## Exercise requirements
Go through the following data and transcribe exactly the stretch of lines from the one holding "C16H11IO; P1; -;" to the one holding "scheelite-type strontium molybdate;", both included.

## Materials provided
Simulation summary

compound; symmetry; system; measured; method; remark; result
TiSb3P; Pm; +1% strain applied along the [010] axis; -; optPBE-vdW; -; "DOS within ~0.2 eV of E_F 0.673 states/eV per atom; E_strained − E_unstrained 0.740 meV per atom; applied uniaxial stress (σ > 0 for tension) 0.815 GPa"
HgPb4Se4Te; I4mm; -; -; GFN1-xTB (tight binding); -; average volume per atom 26.4 Å³ per atom
C2H7N3O2; P-1; -2.4% (010) biaxial strain; -; optB88-vdW; -; calculated energy band gap 3.67 eV
InGaS3; Cmc21; -1.2% (010) biaxial strain; -; SevenNet-l3i5+D3(BJ) (machine-learned potential); -; average volume per atom 21.9 Å³ per atom
AsOF; P21; starting from the P21 structure; -; HSE06+D3(BJ); -; calculated energy band gap 5.32 eV
AgAlTiS4; C2; -; -; GGA-PBEsol; -; E_form -0.88 eV per atom
Nb2GeSTe; P3m1; -; -; PET-OMAD-S (machine-learned potential); doubtful: it includes the strain energy of another functional's geometry; E_form -0.52 eV per atom
Cs2NaRhF6; Fm-3m; -; -; SG4; -; CBM effective mass 1.91 m0
BaAgCrTe3; P21/m; ferromagnetic (010) sheets with alternating magnetization; -; HSE; doubtful: it includes the strain energy of another functional's geometry; energy difference ΔE relative to the ferromagnetically initialised solution 32.26 meV per Cr atom
Sc2OsCu; P4/mmm; -; -; HSE; -; "DOS within ~0.2 eV of E_F 0.415 states/eV per atom; average v_F 6.144 10⁵ m/s; G_H 55.99 GPa; Young's modulus (Voigt–Reuss–Hill average) 143.6 GPa; C11 225.4 GPa; C12 73.24 GPa"
FeCo3Pd; P1; P1 ordered phase; -; GGA-PBEsol; -; E_form 0.07 eV per atom
Hg2Mg4S3Se3; P3m1; -; -; TASK; -; CBM effective mass 0.24 m0
BaScRhO6; P-31c; -; -; HSE; -; total magnetic moment per atom 0.22 μB per atom
InAl3P3Sb; Pmm2; -; -; LDA; doubtful; hole eff. mass (directional harmonic avg.) 0.255 m0
La4O3; I4/mmm; -; -; SevenNet-0 (machine-learned potential); -; average volume per atom 19.9 Å³ per atom
C16H11IO; P1; -; -; r²SCAN+D3(BJ); -; average volume per atom 10.9 Å³ per atom
MnNi5Al; P4/mmm; -; -; GGA-PBEsol; not the ground state; average volume per atom 11.8 Å³ per atom
scheelite-type strontium molybdate; -; -; -; r²SCAN; -; CBM effective mass 2.52 m0
Ba2MgS3; P-3m1; -; -; SevenNet-0 (machine-learned potential); -; frequency of the lowest Γ-point optical mode (negative values denote imaginary frequencies) 31.79 cm^-1
CuMnO2; P-1; -1% (001) biaxial strain; -; GGA-PBEsol; -; calculated energy band gap 0.55 eV
mitrofanovite Pt3Te4; -; under 2 GPa pressure; Pt3Te4 (trigonal layered mitrofanovite, R-3m) at ambient pressure: band gap 0 eV (metallic, no gap); SOGGA; -; calculated energy band gap 0.00 eV
LaRuMnSi2; I-4m2; -; -; r²SCAN; -; average volume per atom 17.7 Å³ per atom
Y4Pt4GaSn; P4/mnc; -; -; OFR2; -; DOS within ~0.4 eV of E_F 0.554 states/eV per atom
Cd3BeS2Te2; Pm; -0.75% biaxial strain in the (001) plane; -; LC-ωPBE; -; calculated minimum direct band gap 6.103 eV
In5NAs4; I4/mmm; -; -; r²SCAN; -; average volume per atom 21.3 Å³ per atom
C2GeSi; R3m; -; -; PET-MAD-S 1.6 (machine-learned potential); -; E_form 0.40 eV per atom
SrMnWO6; P312; -; -; BEEF-vdW; doubtful; CBM effective mass 5.33 m0
Cs3RhClF5; Cm; on the lattice of Rb3RhClF5; -; HSE; -; calculated minimum direct band gap 4.274 eV
SiP2O7; P63/m; -2% biaxial strain in the (0001) plane; unstrained SiP2O7 (P21/c): volume 11.01 Å³/atom (diffraction); GGA-PBEsol; -; average volume per atom 11.3 Å³ per atom
CdZn3S3Te; R3m; -; -; GGA-PBEsol; -; "unit cell dimension a 8.021 Å; length of lattice vector c 9.730 Å; calculated density 4.891 g/cm3; mean NN distance 2.402 Å"
MnGeO2; Cmc21; -2% (010) biaxial strain; -; r²SCAN+rVV10; -; "first-shell Ge bond distance (max.) 1.899 Å; relative change in the (010) interplanar spacing 1.618 %"
CuGePS; R3m; -; -; HSE; -; E_form -0.30 eV per atom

## Final answer
C16H11IO; P1; -; -; r²SCAN+D3(BJ); -; average volume per atom 10.9 Å³ per atom
MnNi5Al; P4/mmm; -; -; GGA-PBEsol; not the ground state; average volume per atom 11.8 Å³ per atom
scheelite-type strontium molybdate; -; -; -; r²SCAN; -; CBM effective mass 2.52 m0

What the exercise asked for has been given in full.